__What the task asks__
Your answer should be only the lines below from the one with "As2BaCr2 (space group" to the one with "DFT (LDA) run", repeated exactly, ends included.

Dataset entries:
Calculated properties

formula & symmetry & system & functional & remark & result & lab value \\
\hline
orthorhombic CaYAgTe3 & Cmcm, No. 63 & - & r²SCAN+D3(BJ)-ATM & - & volume 29.3 Å³/atom & - \\
YFe2Ga2C & P4/mmm & +1.5% biaxial strain in the (001) plane & PET-OMat-S (machine-learned potential) & - & volume 13.9 Å³/atom & - \\
tetragonal Ti3Pd5 & P4/mmm, No. 123 & biaxial ε∥ = +1.6%, (110) plane & MEAM (force field) & - & volume 15.5 Å³/atom & - \\
tetragonal KLiZnTe2 & I-4m2, No. 119 & - & HSE & - & theoretical band gap 2.39 eV & - \\
TaIr & Cmcm & - & GGA-PBEsol & - & lowest optical phonon at the zone centre (negative if imaginary) 101.1 cm⁻¹; electron-phonon coupling constant λ 0.505; electrons' mean free path at 300 K 5.898 nm & - \\
monoclinic Cu2CdSiSTe2Se & Cm, No. 8 & - & PET-OMAD-S (machine-learned potential) & - & volume 23.6 Å³/atom & - \\
C38-type MnAlGe & - & at a pressure of 10 GPa & r²SCAN & - & density of states within about 0.2 eV of the Fermi level 0.290 states/eV per atom; spin polarisation near the Fermi level 35.64 %; largest spin moment on one atom 2.366 μB & MnAlGe (Cu2Sb type, P4/nmm) at ambient pressure: ordered moment 1.7 μB (for Mn, M(I) site) \\
orthorhombic Au3Ag4 & Immm, No. 71 & - & MACE-MPA-0 (machine-learned potential) & - & volume 18.0 Å³/atom & - \\
monoclinic SiSe2 & C2/c, No. 15 & - & HSE06+D3 & - & volume 29.9 Å³/atom & SiSe2 (Ibam): volume 28.25 Å³/atom (diffraction) \\
orthorhombic SrCaMgAsP & Cmc2_1, No. 36 & - & r²SCAN & - & density 3.346 g/cm³; mean distance to the nearest neighbour 2.790 Å; lattice constant a 4.337 Å; lattice constant b 16.95 Å; lattice constant c 6.965 Å; mean distance from P to its 6 nearest neighbours 2.882 Å & - \\
tetragonal MgAl2Se4 & I-42m, No. 121 & biaxial ε∥ = -1.5%, (001) plane & r²SCAN & without LO-TO splitting & top optical phonon 429 cm-1 & - \\
trigonal CsPdO6I & P312, No. 149 & - & GGA-PBEsol & - & static permittivity 8.1 & - \\
trigonal Ba3P2O2Se6 & P-3m1, No. 164 & biaxial ε∥ = +0.75%, (0001) plane & DD-RSH-CAM+SOC & - & theoretical band gap 2.62 eV & - \\
tetragonal ZrTaNbRu3 & P4mm, No. 99 & - & MACE-MPA-0 (machine-learned potential) & without LO-TO splitting & top optical phonon 189 cm-1 & - \\
rhombohedral CdCN2 & R-3m, No. 166 & - & MN12-SX & - & theoretical band gap 3.29 eV & - \\
monoclinic PbSiO4 & P2/c, No. 13 & - & BEEF-vdW & - & energy of formation -1.67 eV/atom & - \\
First-principles data

vanadium ditelluride [No. 186] | rev-vdW-DF2 | spin polarization near the Fermi level -1.21 % | highest spin magnetic moment among all atomic sites 0.782 μ_B
Mg2Mn2S3Te [R3m] | GGA-PBEsol | cell volume per atom 24.2 Å^3/atom
Nb5Se4 [I4/m], +3% biaxial strain in the (110) plane, other dimensions held | GFN1-xTB (tight binding) | DOS near EF (about ±0.2 eV) 1.800 states/eV per atom
MgHg3S2Se2 [R3m] | MACE-MPA-0 (machine-learned potential) | C44 12.69 GPa | Poisson's ratio νH in the Hill approximation 0.351 | polycrystalline longitudinal elastic wave velocity vl 3.192 km s⁻¹ | aggregate shear-wave velocity VS 1.531 km s⁻¹ | θD from elastic constants 168.7 K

First-principles data

When the reaction Ru(dmbd)(CO)3 → Ru(dmbd)(CO)2* + CO* (Ru(dmbd)(CO)3 = tricarbonyl(2,3-dimethylbutadiene)ruthenium) at a full inhibitor layer of 3-hexyne (bound by hexyne → C6H9* + ½ H2; 2.7 per nm²), less one molecule per cell, on bare Cu(111) (1.48 nm² cell) is calculated with r2SCAN+rVV10 (remark: not checked against measurements; the inhibitors move aside, over an unknown barrier; the top may be a constrained point on the way into the layer), the saddle-point energy relative to the isolated reactants is 0.07 eV.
Calculated properties

1. AgGaP2Se4S2 [C2]: DFT-LDA alloy formation enthalpy from the C2 parent compounds AgGaP2S6 and AgGaP2Se6 3.070 meV atom⁻¹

First-principles data

CdHg2MgTe4 (space group No. 121) by r2SCAN+rVV10 → shear modulus μ 13 GPa, Young's modulus 35.7 GPa
Hf2MnSi2 (space group No. 127) by DFT-r2SCAN → maximum atomic magnetic moment μ_max 3.17 Bohr magnetons, magnetic polarization J 0.37 T, magnitude of the spin polarisation of the Fermi-level density of states 27 %, energy of the lowest non-ferromagnetic order relative to the ferromagnetic state 62 meV per magnetic atom
O9Ta2Te2 (space group No. 14) by GW (G0W0 from HSE06) → calculated E_gap 5.60 eV
zinc blende magnesium monosulfide by DFT-r2SCAN → calculated E_gap 4.14 eV
LiFeSiO4 (space group Pc) by r2SCAN+U → bulk modulus 64 GPa
HfNi2Si (space group No. 62) by DFT-r2SCAN → volumetric mass density 10.10 g/cm^3, energy above the convex hull of competing phases 47 meV atom⁻¹, atomization energy per atom 5.86 eV/atom, density of states at the Fermi energy 0.44 per eV per atom
GaN2Ti3 (space group No. 194) by DFT-r2SCAN → formation energy per atom -1.52 eV/atom
α-iron(II) sulphate (space group No. 63) by r2SCAN+U → mean atomic volume 11.6 Å³/atom [expt.: FeSO4 (Pnma): volume = 11.81 Å³/atom (293 K, diffraction)]
Fe3Ir (space group No. 187) by DFT-r2SCAN → magnetic moment per atom 0.00 μB per atom
Na2CN2 (space group C2/m) by DFT-HSE06 → calculated E_gap 4.56 eV
NdGa3(BO3)4 (space group R3) by r2SCAN+rVV10 → shear modulus μ 68.5 GPa, Young's modulus 182 GPa
Cu2MgSnTe4 (space group No. 121) by r2SCAN+rVV10 → calculated E_gap 0.40 eV
K2WO4 (potassium orthotungstate) (space group No. 12) by DFT-r2SCAN → bulk modulus 33 GPa
Hg2P2O7·2H2O (space group No. 2) by r2SCAN+rVV10 → bulk modulus 48 GPa
ordered MgTe0.75Se0.25 (space group No. 115) by DFT-r2SCAN → magnetic moment per atom 0.00 μB per atom
Ge4Mn4Sc3 (011) (space group No. 71) by DFT-r2SCAN → work function 3.42 eV
Sr3La(CN2)2F5 (space group Cm) by DFT-HSE06 → mean atomic volume 14.5 Å³/atom
BiSbSe3 (space group Pnma) by HSE06+D3 → formation energy per atom -0.35 eV/atom
As3Mn4 (001) (space group No. 12) by DFT-r2SCAN → E_surf 0.84 J/m2
CaMgO7Si2Sr (space group No. 4) by diffusion Monte Carlo on cohesion (with LDA's fixed nodes, against r2SCAN) → cohesive energy correction ΔE_coh from diffusion quantum Monte Carlo -0.02 eV/atom
ThO2 (thorium(IV) oxide) (space group No. 225) by DFT-r2SCAN → mean atomic volume 14.7 Å³/atom [expt.: volume = 14.57 Å³/atom (diffraction)]
La4MgMo2O12 (space group No. 148) by DFT-HSE06 → formation energy per atom -2.93 eV/atom
ErMg3Ni8 (11-20) (space group No. 160), ISPIN = 1 by DFT-r2SCAN → E_surf 1.90 J/m2
As2BaCr2 (space group No. 139) by DFT-r2SCAN → magnetic moment per atom 0.00 μB per atom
Computed values

According to HSEsol, Mg5Se4S [Immm] has a net magnetic moment μ of 0.00 μB per atom.

At the hybrid DFT (HSE06) level, tetragonal CuMg30AlO32 [P4/mmm] shows a net magnetic moment μ of 0.00 μB per atom.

DFT (LDA) run on IrPS (Pmn21) finished: formation enthalpy = -0.9 eV/atom
DFT-r2SCAN run on LiBiGe2O6 (#123), P = 6 GPa finished: min. optical phonon freq. at Γ (imag. as negative) = -218.0 1/cm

Simulation summary

1. Pt in Fm-3m, #225, F bound to a monovacancy: r²SCAN (remark: not checked against measurements; run without spin, though r2SCAN would give the crystal moments) log₁₀ c_v for 50% F trapping at 100 °C (c_v in vacancies per host atom) -36.2, log₁₀ c_v for 50% F trapping at 400 °C (c_v in vacancies per host atom) -20.4, log₁₀ c_v for 50% F trapping at 800 °C (c_v in vacancies per host atom) -13.1
2. amorphous MoO3 with 4.1 OH per nm² (a model of molybdenum's native oxide), reaction O-H* + Hf(OtBu)4 → O-Hf(OtBu)3* + tBuOH (Hf(OtBu)4 = tetrakis(tert-butoxo)hafnium), 1.46 nm² cell, gas at 10 Pa: transition-state theory on optB88-vdW//r2SCAN+rVV10 (remark: r2SCAN+rVV10 missed its lab check on sticking probabilities; an upper limit; no saddle was found; one patch of a glass that a learned potential made; with estimated vibrations) log10 of the reaction probability per surface collision at 250 °C 0.0
3. monoclinic HfO2 in P2_1/c, #14, complex of substitutional F on the O site and H in an interstitial position (F_O–H_i), at the O site with 3 Hf neighbors (average distance 2.08 Å), spin moment 0 μB in the 0 charge state and 1 μB in the -1 charge state: HISS (remark: one charge is never the lowest (negative U); the host also self-traps holes; such values missed their lab check) E_em for hole capture at q = -1 (vertical, if radiative) 5.28 eV
4. low-density amorphous structure of InGaZnO4 at 5.24 grams per cubic centimetre, In atom (neighbours O at 2.05, 2.08, 2.19, 2.19 and 2.20 Å; nearest metal Zn at 3.03 Å; 4.69 Å from the defect) at an O vacancy (charge +1; the missing O was bonded to 2 Ga and 1 Zn; nearest metals Ga at 1.8 Å, Zn at 2.1 Å, Ga at 2.5 Å, In at 3.4 Å and In at 3.7 Å): r²SCAN (remark: a learned potential made the glass; this form is never the stable one in HSE06) s-projected atomic spin population (PAW sphere) 0.001 electrons, p-electron spin moment of the atom within its PAW sphere 0.000 electrons, d-projected spin population within the atomic PAW sphere 0.001 electrons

* LiAuWCl6 in R3, rhombohedral: DFT-LDA (remark: doubtful: it includes the strain energy of another functional's geometry) formation energy -0.96 eV/atom
* In3CuSn in Cm, monoclinic: PET-OMat-S (machine-learned potential) formation energy 0.07 eV/atom
* L11 PtAg: GGA-PBE (remark: doubtful: it includes the strain energy of another functional's geometry) formation energy -0.02 eV/atom
* HfSiCSn in R3m, rhombohedral: rVV10 formation energy 0.26 eV/atom
* PtCdAl2 in P-3m1, trigonal: PET-OMAD-S (machine-learned potential) formation energy -0.41 eV/atom
* Ta2NbAl9 in Fmmm, orthorhombic: PET-OMat-S (machine-learned potential) formation energy -0.36 eV/atom
* RbBiS2 in R-3m, rhombohedral: MACE-MPA-0 (machine-learned potential) formation energy -0.79 eV/atom
* Al3P2As in Cm, monoclinic: MACE-MPA-0 (machine-learned potential) formation energy -0.58 eV/atom
* LaYAl2O6 in I-42m: SCAN (remark: doubtful: it includes the strain energy of another functional's geometry) formation energy -3.71 eV/atom
* CdSnSeTe in Pmm2: PBE+D3 (remark: doubtful: it includes the strain energy of another functional's geometry) formation energy -0.39 eV/atom
* Tb2PrCo2Ge3 in Cmcm, orthorhombic: GGA-PBE formation energy -0.66 eV/atom
* Rh5PtB6 in R32, rhombohedral: MACE-MPA-0 (machine-learned potential) formation energy -0.37 eV/atom
* Ba2RuTaO6 in P4/mmm: revPBE (remark: doubtful: it includes the strain energy of another functional's geometry) formation energy -2.26 eV/atom
* ScSn2VO6 in P4/mmm: GGA-PBE formation energy -1.94 eV/atom
* Mg4ReN4 in P-43m: GGA-PBE (remark: doubtful: it includes the strain energy of another functional's geometry) formation energy 0.14 eV/atom
* VNbSi4 in C2/m, monoclinic: AM05 (remark: doubtful: it includes the strain energy of another functional's geometry) formation energy -0.59 eV/atom
* ScInN2 in P-3m1, trigonal: r²SCAN formation energy -1.07 eV/atom
* BaPbRu2O6 in P4/mmm, tetragonal: GGA-PBE formation energy -1.34 eV/atom
* cubic BaTiO3: WC formation energy -3.19 eV/atom [experiment: BaTiO3 (P4mm): formation enthalpy -1659.8 kJ/mol, or -3.4405 eV/atom (298 K)]
* Ca2AlBiO6 in Fm-3m, cubic: r²SCAN formation energy -2.42 eV/atom
* MgGeO2 in P4mm: r²SCAN (remark: doubtful: it includes the strain energy of another functional's geometry) formation energy -1.75 eV/atom
* cubic Mo4GaS8: GGA-PBEsol formation energy -0.88 eV/atom
* InGa3SeS3 in P3m1, trigonal: PBEsol+D3(BJ) formation energy -0.62 eV/atom
* Sr2TaSnO6 in P4/mmm, tetragonal: SevenNet-0 (machine-learned potential) formation energy -2.57 eV/atom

__Response area__
As2BaCr2 (space group No. 139) by DFT-r2SCAN → magnetic moment per atom 0.00 μB per atom
Computed values

According to HSEsol, Mg5Se4S [Immm] has a net magnetic moment μ of 0.00 μB per atom.

At the hybrid DFT (HSE06) level, tetragonal CuMg30AlO32 [P4/mmm] shows a net magnetic moment μ of 0.00 μB per atom.

DFT (LDA) run on IrPS (Pmn21) finished: formation enthalpy = -0.9 eV/atom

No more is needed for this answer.